The main questionnaire was distributed from October 10, 2022, to October 30, 2022, through social media platforms such as Instagram, Snapchat, WhatsApp, and Telegram. After completing the exclusions, the number of responses obtained was 508 out of 538.
Female respondents formed the majority of the sample, with 399 (79%). 260 participants fell into the 20–34 age group (51%), and 333 participants had a Bachelor’s degree (66%). The occupations showed close percentages, with 116 students (23%), 116 private sector employees (23%), 112 unemployed participants (22%), and 108 employees at public/government organizations (21%). Regarding the sample’s social media usage, 502 participants (99%) used social media daily. 225 respondents (45%) reported spending 3 hours or more on average on social media daily.
Table 3
Demographics of the sample
Measure | Items | Frequency | Percentage |
Gender | Female | 399 | 79% |
Male | 109 | 21% |
Age | 19 and below | 42 | 8% |
20–34 | 260 | 51% |
35–44 | 111 | 22% |
45 and above | 95 | 19% |
Educational Qualification | High school or below | 89 | 17% |
Diploma | 40 | 8% |
Bachelor’s degree | 333 | 66% |
Master’s degree or higher | 46 | 9% |
Occupation | Student | 116 | 23% |
Employed at public/government organization | 108 | 21% |
Employed at private sector | 116 | 23% |
Self-employed | 17 | 3% |
Unemployed | 112 | 22% |
Retired | 39 | 8% |
Social media usage frequency | Daily | 502 | 99% |
Weekly | 4 | 1% |
Monthly | 0 | 0% |
Less often | 2 | 0% |
If daily, the average time spent on social media | 1 hour and a half or less | 62 | 12% |
2 hours to 2 hours and a half | 113 | 23% |
3 hours or more | 225 | 45% |
I don't know | 101 | 20% |
4.4 data analysis justification
The variables of this study, i.e., privacy fatigue, IPA, and personality traits are latent variables [37, 38]. This implies that each variable is measured using multiple questions.

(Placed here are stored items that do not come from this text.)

DFT results

* NaGeNO in Pmmn: AFQMC atomization energy per atom 4.107 eV per atom
* cubic perovskite MgRbCl₃: AFQMC atomization energy per atom 3.591 eV per atom
* TlPS₂TeSe in P1: AFQMC atomization energy per atom 2.915 eV per atom
* NaLi7O4 in Imm2: AFQMC atomization energy per atom 3.814 eV per atom
* SrHOBr in P6₃mc: AFQMC atomization energy per atom 4.254 eV per atom
* CaO₂ in Cmcm: AFQMC atomization energy per atom 4.526 eV per atom
* Ca2AsH in P-3m1: AFQMC atomization energy per atom 2.891 eV per atom
* Sr₂BaO₃ in Immm: AFQMC atomization energy per atom 5.163 eV per atom
* InAl₃N₄ in P4̄3m: AFQMC atomization energy per atom 5.256 eV per atom
* InCuS₂ in C2/m: AFQMC atomization energy per atom 3.628 eV per atom
* CsHO in Cmc2₁: AFQMC atomization energy per atom 3.407 eV per atom
* MgCaS₂ in P4/mmm: AFQMC atomization energy per atom 4.362 eV per atom
* AlGeO₃ in P3̄1m: AFQMC atomization energy per atom 5.689 eV per atom
* MoS₂ in P6̄m2: AFQMC atomization energy per atom 5.265 eV per atom [experimental value: MoS2 (P63/mmc): cohesive energy = 5.13 eV per atom (heats of formation)]
* LiN₃ in C2/m: AFQMC atomization energy per atom 4.098 eV per atom
* Cs₂H₂SSe in P1: AFQMC atomization energy per atom 2.878 eV per atom
* GaHgTeI in P3m1: AFQMC atomization energy per atom 2.165 eV per atom
* cubic GeTe in Fm-3m: AFQMC atomization energy per atom 3.102 eV per atom [experimental value: GeTe (R3m): cohesive energy = 589 kJ/mol (heats of formation)]
* AlLiSe₂ in P4̄m2: AFQMC atomization energy per atom 3.720 eV per atom
* SrO in P4/nmm: AFQMC atomization energy per atom 4.897 eV per atom [experimental value: SrO (Fm-3m): cohesive energy = 1002 kJ/mol, or 5.193 eV per atom (heats of formation)]
* K₂RbCsS₂ in P4mm: AFQMC atomization energy per atom 2.758 eV per atom
* SnGa₂MgN₄ in I4̄2m: AFQMC atomization energy per atom 4.332 eV per atom
* InPSTe₃ in P1: AFQMC atomization energy per atom 2.842 eV per atom
* LiAuC2 in P-6m2: AFQMC atomization energy per atom 4.876 eV per atom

Various methods can be used to analyze latent variables, such as structural equation modeling (SEM) or taking the sum/mean of all the questions’ scores for a particular variable [37, 38]. The advantage of SEM is that it considers the reliability and validity of the questions during the analysis. However, with a small sample size, SEM will do poorly in discovering the actual effect [38]. Therefore, considering the sample size of this study and assuming that all questions are reliable and valid based on the literature, the mean of the answers of each variable was taken. There are 2 questions for each personality trait, 8 for IPA and 6 for privacy fatigue. The answers to these questions ranged from 1 to 5, as the options were a 5-point Likert scale. The average of each variable’s answers was calculated and used for analysis.
However, a classification for privacy fatigue was required in this study (0 or 1). Therefore, after taking the average, people who scored 3 or more were classified as having a medium to a high level of privacy fatigue and labeled 1. Those scoring lower than 3 were classified as having a low level of privacy fatigue and labeled 0.